Unlike the OpenMP dialect, we are not targeting the OpenMP builder. We are
targeting a lowering to the GPU dialect as an initial step.
So a simple lowering from OpenACC to GPU dialects could be done as shown below.

func @compute(%x: memref<1024xf32>, %y: memref<1024xf32>,
  %n: index, %a: f32) -> memref<1024xf32> {
  %c0 = constant 0 : index
  %c1 = constant 1 : index

  %c0 = constant 0 : index
  %c1 = constant 1 : index

  acc.parallel num_gangs(8) num_workers(128) {
    acc.loop gang vector {
      loop.for %arg0 = %c0 to %n step %c1 {
        %xi = load %x[%arg0] : memref<1024xf32>
        %yi = load %y[%arg0] : memref<1024xf32>
        %ax = mulf %a, %xi : f32
        %yy = addf %ax, %yi : f32
        store %yy, %y[%arg0] : memref<1024xf32>
      }
    }
  }
 return %y : memref<1024xf32>
} 

Once lowered it could look like this.

func @compute(%arg0: memref<1024xf32>, %arg1: memref<1024xf32>, %arg2: index, %arg3: f32) -> memref<1024xf32> {
  %c0 = constant 0 : index
  %c1 = constant 1 : index
  %c1_0 = constant 1 : index
  %c8 = constant 8 : index
  %c128 = constant 128 : index
  gpu.launch blocks(%arg4, %arg5, %arg6) in (%arg10 = %c8, %arg11 = %c1_0, %arg12 = %c1_0) threads(%arg7, %arg8, %arg9) in (%arg13 = %c128, %arg14 = %c1_0, %arg15 = %c1_0) {
    %0 = muli %arg4, %arg13 : index
    %1 = addi %0, %arg7 : index
    %2 = muli %arg10, %arg13 : index
    loop.for %arg16 = %1 to %arg2 step %2 {
      %3 = load %arg0[%arg16] : memref<1024xf32>
      %4 = load %arg1[%arg16] : memref<1024xf32>
      %5 = mulf %arg3, %3 : f32
      %6 = addf %5, %4 : f32
      store %6, %arg1[%arg16] : memref<1024xf32>
    }
    gpu.terminator
  }
  return %arg1 : memref<1024xf32>
}

The gang and vector information defined how the loop inside the region is
mapped to the workgroups/workers available.

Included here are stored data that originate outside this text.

Relaxed structures: R-3m NaYS2(10-14) on P63/mmc WSe2(0001)

3 cells of NaYS2(10-14) on 10 of WSe2(0001), with [3-2-1-1] along [5-4-10]; the film is strained by +1.7% and −2.3% in the plane and +0.4% along its normal. The learned potential PET-MAD placed the film on the substrate, for up to three pairs of terminations. DFT then relaxed up to 6 Å on each side of the interface, with the rest of the substrate held and the rest of the film rigid, and the same atoms of each slab alone.

The interface (21 Na, 42 S, 80 Se, 40 W and 21 Y atoms), relaxed in r2SCAN+rVV10:
204
Lattice="-1.6497 8.5719 0 -9.8979 -5.7146 0 0 0 57.6" pbc="T T F"
Se -9.892 -1.912 7.081
Se -6.592 -1.912 7.081
Se -8.242 0.946 7.081
Se -4.942 0.946 7.081
Se -1.643 0.946 7.081
Se -9.892 3.803 7.081
Se -6.592 3.803 7.081
Se -3.293 3.803 7.081
Se -4.942 6.66 7.081
Se -1.643 6.66 7.081
W -9.894 -3.816 8.744
W -8.245 -0.959 8.744
W -4.945 -0.959 8.744
W -9.894 1.898 8.744
W -6.595 1.898 8.744
W -3.296 1.898 8.744
W -8.245 4.755 8.744
W -4.945 4.755 8.744
W -1.646 4.755 8.744
W -3.296 7.613 8.744
Se -9.894 -1.912 10.405
Se -6.595 -1.912 10.405
Se -8.245 0.945 10.405
Se -4.945 0.945 10.405
Se -1.646 0.945 10.405
Se -9.894 3.803 10.405
Se -6.595 3.803 10.405
Se -3.295 3.803 10.405
Se -4.945 6.66 10.405
Se -1.646 6.66 10.405
Se -9.898 -3.81 13.721
Se -6.599 -3.81 13.721
Se -8.248 -0.952 13.721
Se -4.949 -0.952 13.721
Se -1.65 -0.952 13.721
Se -9.898 1.905 13.721
Se -6.599 1.905 13.721
Se -3.299 1.905 13.721
Se -4.949 4.762 13.721
Se -1.65 4.762 13.721
W -8.248 -4.762 15.387
W -9.898 -1.905 15.387
W -6.599 -1.905 15.387
W -3.299 -1.905 15.387
W -8.248 0.952 15.387
W -4.949 0.952 15.387
W -1.65 0.952 15.387
W -6.599 3.81 15.387
W -3.299 3.81 15.387
W -1.65 6.667 15.387
Se -9.898 -3.81 17.053
Se -6.599 -3.81 17.053
Se -8.248 -0.952 17.053
Se -4.949 -0.952 17.053
Se -1.65 -0.952 17.053
Se -9.898 1.905 17.053
Se -6.599 1.905 17.053
Se -3.299 1.905 17.053
Se -4.949 4.762 17.053
Se -1.65 4.762 17.053
Se -8.248 -4.762 20.262
Se -9.898 -1.905 20.262
Se -6.599 -1.905 20.262
Se -3.299 -1.905 20.262
Se -8.248 0.952 20.262
Se -4.949 0.952 20.262
Se -1.65 0.952 20.262
Se -6.599 3.81 20.262
Se -3.299 3.81 20.262
Se -1.65 6.667 20.262
W -9.898 -3.81 21.929
W -6.599 -3.81 21.929
W -8.248 -0.952 21.929
W -4.949 -0.952 21.929
W -1.65 -0.952 21.929
W -9.898 1.905 21.929
W -6.599 1.905 21.929
W -3.299 1.905 21.929
W -4.949 4.762 21.929
W -1.65 4.762 21.929
Se -8.248 -4.762 23.595
Se -9.898 -1.905 23.595
Se -6.599 -1.905 23.595
Se -3.299 -1.905 23.595
Se -8.248 0.952 23.595
Se -4.949 0.952 23.595
Se -1.65 0.952 23.595
Se -6.599 3.81 23.595
Se -3.299 3.81 23.595
Se -1.65 6.667 23.595
Se -9.878 -3.808 26.848
Se -4.936 -0.95 26.842
Se -6.592 1.904 26.847
Se -3.289 1.9 26.84
Se -8.231 4.768 26.849
Se -4.937 4.768 26.838
Se -1.638 4.767 26.843
Se -3.279 7.627 26.842
Se -8.239 -0.949 26.851
Se -9.881 1.913 26.851
W -9.893 -1.906 28.51
W -6.582 -1.899 28.514
W -8.241 0.955 28.519
W -4.94 0.952 28.508
W -1.634 0.957 28.51
W -9.877 3.816 28.519
W -6.58 3.811 28.509
W -3.292 3.807 28.498
W -4.929 6.675 28.506
W -1.635 6.674 28.513
Se -9.88 -3.808 30.181
Se -8.246 -0.959 30.179
Se -4.926 -0.953 30.177
Se -9.886 1.914 30.187
Se -6.587 1.907 30.181
Se -3.291 1.904 30.172
Se -8.213 4.773 30.181
Se -4.929 4.773 30.169
Se -1.656 4.761 30.17
Se -3.28 7.629 30.177
S -6.716 -0.719 33.412
S -10.569 0.246 33.413
S -4.545 6.89 33.4
Na -0.354 -0.163 33.487
Na -4.191 0.783 33.504
Na -8.041 1.74 33.492
S -7.69 -4.305 33.569
Y -5.264 -2.934 33.601
Y -9.094 -1.958 33.607
S -1.615 2.38 33.553
S -5.465 3.314 33.556
Y -3.047 4.706 33.601
Y -7.725 -4.416 36.296
S -5.311 -3.055 36.255
S -9.156 -2.095 36.261
Na -2.77 -1.531 36.284
Na -6.609 -0.576 36.288
Na -10.461 0.38 36.288
Y -1.67 2.257 36.292
Y -5.521 3.204 36.292
S -3.109 4.571 36.255
S -0.23 -0.028 36.389
S -4.071 0.925 36.389
S -7.922 1.876 36.389
S -7.742 -4.441 39.051
Na -5.204 -2.93 39.129
Na -9.054 -1.978 39.129
Y -0.255 -0.073 39.129
Y -4.104 0.88 39.129
Y -7.953 1.832 39.129
S -1.694 2.226 39.051
S -5.543 3.178 39.051
Na -3.005 4.689 39.129
S -2.667 -1.42 39.208
S -6.516 -0.467 39.208
S -10.366 0.485 39.208
S -0.309 -0.12 41.874
S -4.158 0.832 41.874
S -8.007 1.785 41.874
Na -7.669 -4.324 41.952
S -5.131 -2.813 42.031
S -8.981 -1.861 42.031
Y -2.719 -1.466 41.953
Y -6.568 -0.514 41.953
Y -10.417 0.439 41.953
Na -1.62 2.343 41.952
Na -5.469 3.296 41.952
S -2.932 4.806 42.031
S -2.773 -1.513 44.697
S -6.622 -0.561 44.697
S -10.472 0.392 44.697
Y -5.183 -2.859 44.776
Y -9.032 -1.907 44.776
Na -0.235 -0.002 44.776
Na -4.084 0.95 44.776
Na -7.933 1.902 44.776
Y -2.984 4.76 44.776
S -7.596 -4.206 44.854
S -1.547 2.461 44.854
S -5.396 3.413 44.854
S -5.213 -2.904 47.518
S -9.063 -1.952 47.518
S -3.014 4.715 47.518
Y -7.615 -4.232 47.614
Na -2.676 -1.41 47.624
Na -6.525 -0.457 47.624
S -0.13 0.112 47.622
Na -10.374 0.495 47.624
S -3.979 1.065 47.622
S -7.828 2.017 47.622
Y -1.566 2.435 47.614
Y -5.415 3.388 47.614
S -7.676 -4.37 50.346
Y -0.187 -0.036 50.264
Y -4.036 0.917 50.264
Y -7.885 1.869 50.264
S -1.627 2.297 50.346
S -5.476 3.25 50.346
Na -5.1 -2.775 50.426
Na -8.95 -1.823 50.426
Na -2.901 4.844 50.426
S -2.553 -1.265 50.555
S -6.402 -0.313 50.555
S -10.251 0.64 50.555

The strained slab of R-3m NaYS2(10-14) alone (21 Na, 42 S and 21 Y atoms), relaxed in r2SCAN+rVV10:
84
Lattice="-1.6497 8.5719 0 -9.8979 -5.7146 0 0 0 30.24" pbc="T T F"
S -2.876 -1.658 6.524
S -6.727 -0.706 6.52
S -10.576 0.246 6.517
Na -0.351 -0.16 6.649
Na -4.201 0.794 6.645
Na -8.049 1.747 6.647
S -7.654 -4.265 6.725
S -1.605 2.402 6.724
S -5.455 3.354 6.724
Y -5.247 -2.886 6.811
Y -9.095 -1.933 6.81
Y -3.046 4.732 6.809
Na -2.758 -1.518 9.442
Na -10.458 0.39 9.445
Y -7.717 -4.408 9.458
S -5.307 -3.039 9.453
S -9.155 -2.086 9.452
Na -6.607 -0.562 9.451
Y -1.669 2.26 9.459
Y -5.518 3.211 9.458
S -3.106 4.58 9.45
S -0.222 -0.02 9.555
S -4.071 0.933 9.555
S -7.921 1.885 9.555
S -7.737 -4.433 12.219
S -1.688 2.234 12.219
S -5.537 3.187 12.219
Na -5.199 -2.922 12.297
Na -9.048 -1.97 12.297
Y -0.249 -0.064 12.298
Y -4.098 0.888 12.298
Y -7.947 1.841 12.298
Na -2.999 4.697 12.297
S -2.661 -1.411 12.376
S -6.511 -0.459 12.376
S -10.36 0.493 12.376
S -0.303 -0.112 15.042
S -4.152 0.841 15.042
S -8.001 1.793 15.042
Na -7.663 -4.316 15.121
Y -2.713 -1.458 15.121
Y -6.562 -0.505 15.121
Y -10.412 0.447 15.121
Na -1.614 2.352 15.121
Na -5.463 3.304 15.121
S -5.126 -2.805 15.199
S -8.975 -1.852 15.199
S -2.926 4.815 15.199
Y -5.177 -2.851 17.944
Y -9.027 -1.899 17.944
S -2.767 -1.505 17.866
S -6.616 -0.552 17.866
Na -0.229 0.006 17.944
S -10.466 0.4 17.866
Na -4.079 0.958 17.944
Na -7.928 1.911 17.944
Y -2.978 4.768 17.944
S -7.59 -4.198 18.023
S -1.541 2.469 18.023
S -5.39 3.421 18.023
S -5.208 -2.896 20.686
S -9.057 -1.943 20.686
S -3.008 4.724 20.686
Y -7.609 -4.223 20.782
Na -2.67 -1.401 20.792
Na -6.519 -0.449 20.792
S -0.124 0.121 20.791
Na -10.368 0.503 20.792
S -3.973 1.073 20.791
S -7.822 2.026 20.791
Y -1.56 2.444 20.782
Y -5.41 3.396 20.782
Y -0.181 -0.027 23.433
Y -4.03 0.925 23.433
Y -7.879 1.877 23.433
S -7.67 -4.362 23.514
S -1.621 2.306 23.514
S -5.471 3.258 23.514
Na -5.095 -2.767 23.594
Na -8.944 -1.815 23.594
Na -2.895 4.852 23.594
S -2.547 -1.257 23.723
S -6.396 -0.304 23.723
S -10.245 0.648 23.723

Relaxed structures: YNbAsO

One point defect at a time was put into YNbAsO: As vacancy; Nb vacancy; Y-on-Nb antisite. The perfect cell has 32 atoms. Its lattice was held, and the atoms relaxed.

YNbAsO (P4/nmm), relaxed in PBEsol:
{"group": "P4/nmm", "origin": 2, "cell": {"a": 3.926, "c": 8.872}, "sites": [["As", "2c", 0.25, 0.25, 0.7989], ["Nb", "2a", 0.25, 0.75, 0], ["O", "2b", 0.25, 0.75, 0.5], ["Y", "2c", 0.25, 0.25, 0.3789]]}

YNbAsO (P4/nmm), relaxed in r2SCAN+rVV10:
{"group": "P4/nmm", "origin": 2, "cell": {"a": 3.946, "c": 8.96}, "sites": [["As", "2c", 0.25, 0.25, 0.8007], ["Nb", "2a", 0.25, 0.75, 0], ["O", "2b", 0.25, 0.75, 0.5], ["Y", "2c", 0.25, 0.25, 0.3798]]}

A neutral As vacancy in YNbAsO (P4/nmm), 32-atom cell, relaxed in r2SCAN:
{"group": "I4mm", "cell": {"a": 7.912, "c": 18.047}, "sites": [["As", "2a", 0, 0, 0.9011], ["As", "4b", 0, 0.5, 0.3996], ["As", "8c", 0.2499, 0.2499, 0.0987], ["Nb", "8d", 0, 0.2445, 0.4993], ["Nb", "8d", 0, 0.2526, 0.9991], ["O", "8d", 0, 0.2481, 0.2534], ["O", "8d", 0, 0.2487, 0.7487], ["Y", "2a", 0, 0, 0.1922], ["Y", "2a", 0, 0, 0.6872], ["Y", "4b", 0, 0.5, 0.1918], ["Y", "8c", 0.2461, 0.2461, 0.8099]]}

A neutral As vacancy in YNbAsO (P4/nmm), 32-atom cell, relaxed in PBEsol:
{"group": "I4mm", "cell": {"a": 7.851, "c": 17.744}, "sites": [["As", "2a", 0, 0, 0.8997], ["As", "4b", 0, 0.5, 0.3984], ["As", "8c", 0.2497, 0.2497, 0.6], ["Nb", "8d", 0, 0.2442, 0.4992], ["Nb", "8d", 0, 0.2525, 0.9994], ["O", "8d", 0, 0.2481, 0.2533], ["O", "8d", 0, 0.2488, 0.7486], ["Y", "2a", 0, 0, 0.1911], ["Y", "2a", 0, 0, 0.6863], ["Y", "4b", 0, 0.5, 0.1908], ["Y", "8c", 0.2461, 0.2461, 0.8106]]}

A neutral As vacancy in YNbAsO (P4/nmm), 32-atom cell, relaxed in r2SCAN+rVV10:
{"group": "I4mm", "cell": {"a": 7.891, "c": 17.921}, "sites": [["As", "2a", 0, 0, 0.9006], ["As", "4b", 0, 0.5, 0.3989], ["As", "8c", 0.25, 0.25, 0.5993], ["Nb", "8d", 0, 0.2444, 0.4991], ["Nb", "8d", 0, 0.2527, 0.9992], ["O", "8d", 0, 0.248, 0.2533], ["O", "8d", 0, 0.2488, 0.7488], ["Y", "2a", 0, 0, 0.1916], ["Y", "2a", 0, 0, 0.6869], ["Y", "4b", 0, 0.5, 0.1914], ["Y", "8c", 0.2463, 0.2463, 0.8103]]}

A neutral Nb vacancy in YNbAsO (P4/nmm), 32-atom cell, relaxed in r2SCAN:
{"group": "I-4m2", "cell": {"a": 7.912, "c": 18.047}, "sites": [["As", "8i", 0, 0.2346, 0.0925], ["As", "8i", 0, 0.2563, 0.597], ["Nb", "2b", 0, 0, 0.5], ["Nb", "4f", 0, 0.5, 0.0097], ["Nb", "8g", 0.25, 0.25, 0], ["O", "2c", 0, 0.5, 0.25], ["O", "2d", 0, 0.5, 0.75], ["O", "4e", 0, 0, 0.2508], ["O", "8h", 0.2484, 0.2516, 0.25], ["Y", "8i", 0, 0.2502, 0.809], ["Y", "8i", 0, 0.2502, 0.3105]]}

A neutral Nb vacancy in YNbAsO (P4/nmm), 32-atom cell, relaxed in PBEsol:
{"group": "I-4m2", "cell": {"a": 7.851, "c": 17.744}, "sites": [["As", "8i", 0, 0.2331, 0.5945], ["As", "8i", 0, 0.2559, 0.0975], ["Nb", "2a", 0, 0, 0], ["Nb", "4f", 0, 0.5, 0.5095], ["Nb", "8g", 0.2475, 0.2475, 0.5], ["O", "2c", 0, 0.5, 0.25], ["O", "2d", 0, 0.5, 0.75], ["O", "4e", 0, 0, 0.2486], ["O", "8h", 0.2483, 0.2517, 0.75], ["Y", "8i", 0, 0.25, 0.3097], ["Y", "8i", 0, 0.2506, 0.8115]]}

A neutral Nb vacancy in YNbAsO (P4/nmm), 32-atom cell, relaxed in r2SCAN+rVV10:
{"group": "I-4m2", "cell": {"a": 7.891, "c": 17.921}, "sites": [["As", "8i", 0, 0.2342, 0.0932], ["As", "8i", 0, 0.256, 0.5975], ["Nb", "2b", 0, 0, 0.5], ["Nb", "4f", 0, 0.5, 0.0097], ["Nb", "8g", 0.2495, 0.2495, 0], ["O", "2c", 0, 0.5, 0.25], ["O", "2d", 0, 0.5, 0.75], ["O", "4e", 0, 0, 0.2509], ["O", "8h", 0.2484, 0.2516, 0.25], ["Y", "8i", 0, 0.2501, 0.8093], ["Y", "8i", 0, 0.2503, 0.3109]]}

A neutral Y-on-Nb antisite in YNbAsO (P4/nmm), 32-atom cell, relaxed in r2SCAN:
{"group": "I-4m2", "cell": {"a": 7.912, "c": 18.047}, "sites": [["As", "8i", 0, 0.2487, 0.1025], ["As", "8i", 0, 0.266, 0.5974], ["Nb", "2a", 0, 0, 0], ["Nb", "4f", 0, 0.5, 0.0033], ["Nb", "8g", 0.2386, 0.2386, 0], ["O", "2c", 0, 0.5, 0.25], ["O", "2d", 0, 0.5, 0.75], ["O", "4e", 0, 0, 0.2529], ["O", "8h", 0.2499, 0.2501, 0.75], ["Y", "2b", 0, 0, 0.5], ["Y", "8i", 0, 0.2488, 0.8091], ["Y", "8i", 0, 0.2516, 0.3096]]}

A neutral Y-on-Nb antisite in YNbAsO (P4/nmm), 32-atom cell, relaxed in PBEsol:
{"group": "I-4m2", "cell": {"a": 7.851, "c": 17.744}, "sites": [["As", "8i", 0, 0.2483, 0.1037], ["As", "8i", 0, 0.2666, 0.5989], ["Nb", "2a", 0, 0, 0], ["Nb", "4f", 0, 0.5, 0.004], ["Nb", "8g", 0.2397, 0.2397, 0], ["O", "2c", 0, 0.5, 0.25], ["O", "2d", 0, 0.5, 0.75], ["O", "4e", 0, 0, 0.2527], ["O", "8h", 0.2499, 0.2501, 0.75], ["Y", "2b", 0, 0, 0.5], ["Y", "8i", 0, 0.2489, 0.8101], ["Y", "8i", 0, 0.2513, 0.3104]]}

A neutral Y-on-Nb antisite in YNbAsO (P4/nmm), 32-atom cell, relaxed in r2SCAN+rVV10:
{"group": "I-4m2", "cell": {"a": 7.891, "c": 17.921}, "sites": [["As", "8i", 0, 0.2488, 0.1031], ["As", "8i", 0, 0.2656, 0.5983], ["Nb", "2a", 0, 0, 0], ["Nb", "4f", 0, 0.5, 0.0031], ["Nb", "8g", 0.239, 0.239, 0], ["O", "2c", 0, 0.5, 0.25], ["O", "2d", 0, 0.5, 0.75], ["O", "4e", 0, 0, 0.2528], ["O", "8h", 0.2499, 0.2501, 0.75], ["Y", "2b", 0, 0, 0.5], ["Y", "8i", 0, 0.2488, 0.8095], ["Y", "8i", 0, 0.2516, 0.3101]]}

For example, if the loop operation is only mapped with gang acc.loop gang {,
it will distribute the iterations of the associated loops among the workgroups only.

The first intent is to use this dialect from f18/flang. It might as well be
used by any frontend targeting MLIR. We have started work on the parsing/sema
and are looking into the lowering to MLIR when f18 will include the first bit of fir/mlir
in the master.

Obviously, the dialect is meant to represent the full capabilities of the
OpenACC standard and more operations will come as we designed them.
acc.parallel and acc.loop are good starting point since they are
representing the most used construct in OpenACC.

As we go, there will probably be some overlap between an OpenACC and the offload
part of the OpenMP dialect. If it make sense, there can share common lowering.

References

[1] https://www.openacc.org

[2] RFC: OpenMP dialect in MLIR